HM: Oulipo's project is the systematic demystification of the poetic process. They dispense with the ancient mythology of the poet inspired by the muse, in favor of literary games, devices, constraints, procedures, and experiments that might result in works of "potential literature." Their manifestos and literary works are amusing, inventive, and informative, providing me with "inspiration" of a different kind.
CC: Much of your poetry (maybe specifically Trimmings) works with language in a specifically feminist register. Is this in part informed by French feminist theory/ecriture feminine?
HM: In graduate school we read Kristeva, Cixous, and Irigaray in translation. I enjoyed their style of writing feminist theory, which seemed at times to border on poetry, especially Cixous and Irigaray. I'm not sure there's any conscious influence on my own work in terms of style, but for ideas, certainly — not that I necessarily agreed with them. (I was wary of feminists who wore mink coats and killer high-heeled shoes!) I'm more conscious of the Stein influence because two of my books are direct responses to Stein's work, especially Tender Buttons and "Melanctha." I do remember feeling a little disappointed when I first read Kristeva's Revolution in Poetic Language because I was expecting it to be about poetry. Perhaps those theoretical discussions of ecriture feminine and the idea of women as minority writers reinforced my interest in poet's prose as much as my interest in Stein.
CC: You went to Cuba last year for a writer's conference, yes? Were there conversations, readings or other parts of your trip that were particularly meaningful to your own work?
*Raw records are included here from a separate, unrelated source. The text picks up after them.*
Magnetic moments of Er4PrCo6Sn11 (Cmmm)

The starting structure is that of Pr5Ni6In11 (Cmmm), with the Pr on one of its sites replaced by Er, Ni replaced by Co, and In replaced by Sn.

VASP relaxed the atoms and the lattice in PBE, with PBE PAW potentials (Co, Sn_d, Pr_3, Er_3), a 520 eV cutoff, Gaussian smearing of 0.1 eV and 3×3×6 k-points along the computed cell's own vectors. The spins are collinear and spin–orbit coupling is left out, so no moment has an orbital part. An atom's moment is the part within a sphere round it, so the atoms' moments needn't add up to the cell's.

Computing times, on virtual CPUs of a shared server
Method | k-points | Work | Runs | Total CPU time
PBE (VASP) | 3×3×6 | 1 cell of 22 atoms, relaxed | 5 | 11 h
A total includes any relaxation, mostly from another method's geometry, and further runs for band edges, spin states, other properties or references, whose cells and meshes can differ.

The 4f electrons of Pr are frozen in the core, as in Pr³⁺, so no computed moment includes theirs. By Hund's rules the free ion has 3.2 μB, from spin and orbit together, and a crystal's field can lower that. The 4f electrons of Er are frozen in the core, as in Er³⁺, so no computed moment includes theirs. By Hund's rules the free ion has 9 μB, from spin and orbit together, and a crystal's field can lower that. The PBE formation energy is against the pure elements, each relaxed by the same method, and has no fitted corrections. In a test on known compounds, such values lay typically 0.05 eV per atom from measured enthalpies, and over 0.18 in one case of ten. It doesn't show whether the crystal is stable against other compounds.

The crystal is orthorhombic (Cmmm). Its 22-atom cell in JSON:
{"lattice_angstrom": [[7.1921, -7.547, 0.0], [7.1921, 7.547, 0.0], [0.0, 0.0, 4.2395]], "species": ["Co", "Co", "Co", "Co", "Co", "Co", "Sn", "Sn", "Sn", "Sn", "Sn", "Sn", "Sn", "Sn", "Sn", "Sn", "Sn", "Pr", "Er", "Er", "Er", "Er"], "fractional": [[0.9069, 0.0931, 0.5], [0.5623, 0.2549, 0.0], [0.4377, 0.7451, 0.0], [0.0931, 0.9069, 0.5], [0.7451, 0.4377, 0.0], [0.2549, 0.5623, 0.0], [0.324, 0.324, 0.0], [0.676, 0.676, 0.0], [0.7331, 0.2669, 0.5], [0.8569, 0.5316, 0.5], [0.1582, 0.1582, 0.5], [0.8418, 0.8418, 0.5], [0.1431, 0.4684, 0.5], [0.2669, 0.7331, 0.5], [0.5316, 0.8569, 0.5], [0.0, 0.0, 0.0], [0.4684, 0.1431, 0.5], [0.5, 0.5, 0.5], [0.0288, 0.6947, 0.0], [0.3053, 0.9712, 0.0], [0.6947, 0.0288, 0.0], [0.9712, 0.3053, 0.0]]}

Spin moments in μB, without the 4f electrons of Pr and Er, in the same order of atoms:
PBE: 0.00 0.00 0.00 0.00 0.00 0.00 0.00 0.00 0.00 0.00 0.00 0.00 0.00 0.00 0.00 0.00 0.00 0.00 0.00 0.00 0.00 0.00

Net spin moment of the 22-atom cell, without the 4f electrons of Pr and Er: PBE gives 0.00 μB
Formation energy: PBE gives −0.355 eV/atom
Volume: PBE gives 20.92 Å³ per atom

In PBE the state given has no atom with a moment of 0.1 μB or more, and no gap or one of under 0.1 eV. Its spins started with sizes of 2.5 μB on Co. The crystal was first relaxed from a start with parallel spins, and two other patterns of signs were then tried at that geometry. Both ended with much the same moments as the first. An order that wasn't tried may lie lower. The relaxation kept the symmetry of the atoms and their starting spins. Any distortions of under 0.02 Å were then averaged out.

HM: I attended a conference of writers and critics organized by Charles Rowell, the editor of Callaloo, with co-sponsorship of Casa de las Americas in Havana. Not least among the pleasures of this trip were my conversations with other members of our travel group, including poets Toi Derricotte, Forrest Hamer, and Kevin Young. We participated in panels and discussions of literature and culture. We read our work with Cuban poets Nancy Morejon, Pablo Armando Fernandez, and Georgina Herrera. I also met Georgina Arozarena Himely, a teacher dedicated to the literary legacy of her father, Marcelino Arozarena (1912-1996) whose poetry explored black consciousness when the official line in Cuba was that the revolution had rendered racial distinctions irrelevant. In a note to me, Senora Himely described her father as "un poeta negro de poesia social." I've written a few poems about my impressions of Havana, but I was essentially a tourist visiting for only one week. I can't claim any penetrating insight into the culture, economy, or politics of Cuba. I hadn't traveled extensively outside the U.S. (only to Canada, Mexico, France, and Germany) and this was my first visit to a foreign country with a significant population of people of African descent. While I'm aware that race is constructed differently in Latin America, Havana seemed very black to me. Many of the people begging on the streets of Old Havana looked African, while most of the people who worked in the tourist industry, and thus had access to foreign currency, looked European. A lot of our discussions, with the Cubans we met and among ourselves, were about race and economics. Those are the issues I addressed in the few poems I've written about that visit. We had a very lively conversation at the home of a babalawo as we each awaited our turn for an individual divination session. With African spirituality no longer forced underground, the babalawo and the guide who brought us to his home were among the few black Cubans we met who were in a position to earn the dollars and euros required to live beyond the subsistence level the government provides for its citizens.